Since that time, it’s been a struggle for Baugh to work her way back to form with nagging injuries along the way. But she started to show flashes of a full recovery this year.
It was apparent that Baugh was her healthiest this year as she had her best statistical year: She started more games this year (19), averaged more minutes (21.4), shot her highest field goal percentage (58%), and points (7.5).
Now that she’s 100% healthy, Baugh feels that she’s just scratching the surface of her immense promise and that her best days are ahead of her.
“I spent my whole college career just building to get back to where I was, I don’t think people have seen my full potential yet,” said Baugh “That’s one thing that excites me and I’m excited to see what [playing in the WNBA] brings out of me. On this team, we had a lot of different scorers; [in the WNBA] I want to show how versatile I really can be and also show the offensive part of my game.”
I reached out to Maria M. Cornelius of InsideTennessee.com for a first hand account of what’s she’s seen of Baugh over the years, “She is a legit 6’4” with a WNBA-ready body, has a tremendous work ethic and is coachable. Although there are other posts in the drafts, not one has her skill set - the ability to grab a defensive board and lead the break. She has ball handling skills of a guard and can step out of the paint and hit mid-range jumpers. She also is dependable from the free throw line (72% career).

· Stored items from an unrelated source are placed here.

Compound  Space group  Case  Functional  Remark  Result
Ni4PtSc5  P4/mmm, #123  -  SCAN+rVV10  -  mean density of states in a window of roughly ±0.4 eV centred on E_F 0.616 states/eV per atom
Cu4NaS4  P-3m1, #164  S-site I (next to 4 Cu), x_I = 6.25%  PBEsol  -  mean density of states in a window of roughly ±0.4 eV centred on E_F 0.254 states/eV per atom
PdV8  I4/mmm, #139  -  PBEsol  -  mean density of states in a window of roughly ±0.4 eV centred on E_F 1.109 states/eV per atom
NbNiB  P-62m  -  HSE06  doubtful: the average over energy may be far from the value at the Fermi level itself, and can even change the other way  mean density of states in a window of roughly ±0.4 eV centred on E_F 0.310 states/eV per atom
Cr6LaS8  R-3, #148  -  vdW-DF-cx  -  mean density of states in a window of roughly ±0.4 eV centred on E_F 0.452 states/eV per atom
HfTiMoCu  P4mm  neutral Hf vacancy, 32-atom cell  HISS  -  mean density of states in a window of roughly ±0.4 eV centred on E_F 0.682 states/eV per atom
HfTa2MoC4  I-4m2  Sn substituting for Ta (site 1 of 2), 25% Sn  WC  -  mean density of states in a window of roughly ±0.4 eV centred on E_F 0.327 states/eV per atom
AuSi2SrZn  I-4m2, #119  neutral Au vacancy, 25 atoms/cell  HISS  -  mean density of states in a window of roughly ±0.4 eV centred on E_F 0.201 states/eV per atom
Bi3Pd12Zr  P4/mmm, #123  neutral interstitial Kr, 32 atoms/cell  SOGGA  doubtful: the average over energy may be far from the value at the Fermi level itself, and can even change the other way  mean density of states in a window of roughly ±0.4 eV centred on E_F 0.452 states/eV per atom
Ag2Pd5Zr  I4/mmm, #139  neutral Pd antisite on the Ag site, 32 atoms/cell  r2SCAN  -  mean density of states in a window of roughly ±0.4 eV centred on E_F 0.323 states/eV per atom
Co4Ga4Hf4Ir3Rh  P-43m, #215  -  PBEsol  -  mean density of states in a window of roughly ±0.4 eV centred on E_F 0.484 states/eV per atom; spin polarization P close to the Fermi level 20.72 %; largest single-site spin moment (m_max) 0.925 Bohr magnetons; E_mix (ref. HfRhCoGa and HfIrCoGa, both F-43m) -0.145 meV per atom
Au2CaPd3  P6/mmm, #191  Ca-site Cd, 1-in-6 replacement  r²SCAN+SOC  -  mean density of states in a window of roughly ±0.4 eV centred on E_F 0.546 states/eV per atom
Ga3Ir4NiY2  C222, #21  Ga-site Ge (4-fold site), 1-in-9 replacement  r2SCAN  -  mean density of states in a window of roughly ±0.4 eV centred on E_F 0.623 states/eV per atom
Au2MgY  P63/mmc, #194  Mg-site Cd, 1-in-8 replacement  PBEsol  -  mean density of states in a window of roughly ±0.4 eV centred on E_F 0.528 states/eV per atom
B2GeV5  I4/mcm, #140  neutral vanadium vacancy (14-fold site), 32 atoms/cell  PBEsol  -  mean density of states in a window of roughly ±0.4 eV centred on E_F 0.530 states/eV per atom
YAuGe  Cmc21  -  PBEsol  doubtful: the average over energy may be far from the value at the Fermi level itself, and can even change the other way  mean density of states in a window of roughly ±0.4 eV centred on E_F 0.332 states/eV per atom
Cu4In2MgTi  P4/mmm, #123  Cu-site Pd, 1-in-16 replacement  LDA  -  mean density of states in a window of roughly ±0.4 eV centred on E_F 0.359 states/eV per atom
CGaHf2  R3m, #160  neutral Hf antisite on the Ga site, 28 atoms/cell  PBEsol  -  mean density of states in a window of roughly ±0.4 eV centred on E_F 0.461 states/eV per atom
GaIn8Pt3  Pm-3m, #221  neutral Ga antisite on the Pt site, 24 atoms/cell  optB88-vdW  -  mean density of states in a window of roughly ±0.4 eV centred on E_F 0.322 states/eV per atom
CuPd6Sn2  P42/mnm, #136  -  HSE06  -  mean density of states in a window of roughly ±0.4 eV centred on E_F 0.297 states/eV per atom
In2BiO5  C2/c  Cl substituting for O (next to 2 Bi and 2 In), 1 in 20  PBEsol  doubtful: the average over energy may be far from the value at the Fermi level itself, and can even change the other way  mean density of states in a window of roughly ±0.4 eV centred on E_F 0.232 states/eV per atom
PtCu3  Pm-3m  -  HSE06  -  mean density of states in a window of roughly ±0.4 eV centred on E_F 0.272 states/eV per atom
AlFe4GaTi2  Pmma, #51  -  r²SCAN+rVV10  doubtful  mean density of states in a window of roughly ±0.4 eV centred on E_F 0.795 states/eV per atom; spin polarization P close to the Fermi level -37.34 %; largest single-site spin moment (m_max) 2.142 Bohr magnetons
tetragonal molybdenum digermanide  -  Mo-site Ta, 1-in-9 replacement  r2SCAN  -  mean density of states in a window of roughly ±0.4 eV centred on E_F 0.252 states/eV per atom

“Baugh is about a college sophomore in terms of basketball experience. She was robbed of court time because of two ACL surgeries but she likely showed enough promise and skill to be intriguing to general managers. A team will also get an outstanding person with a high basketball IQ. Baugh stayed at Tennessee for five years because of the injuries and left with her bachelor’s and master’s degrees. I think she has more basketball left in her. A lot more.”
Couldn’t have said it any better: whoever drafts Baugh is truly getting a special player.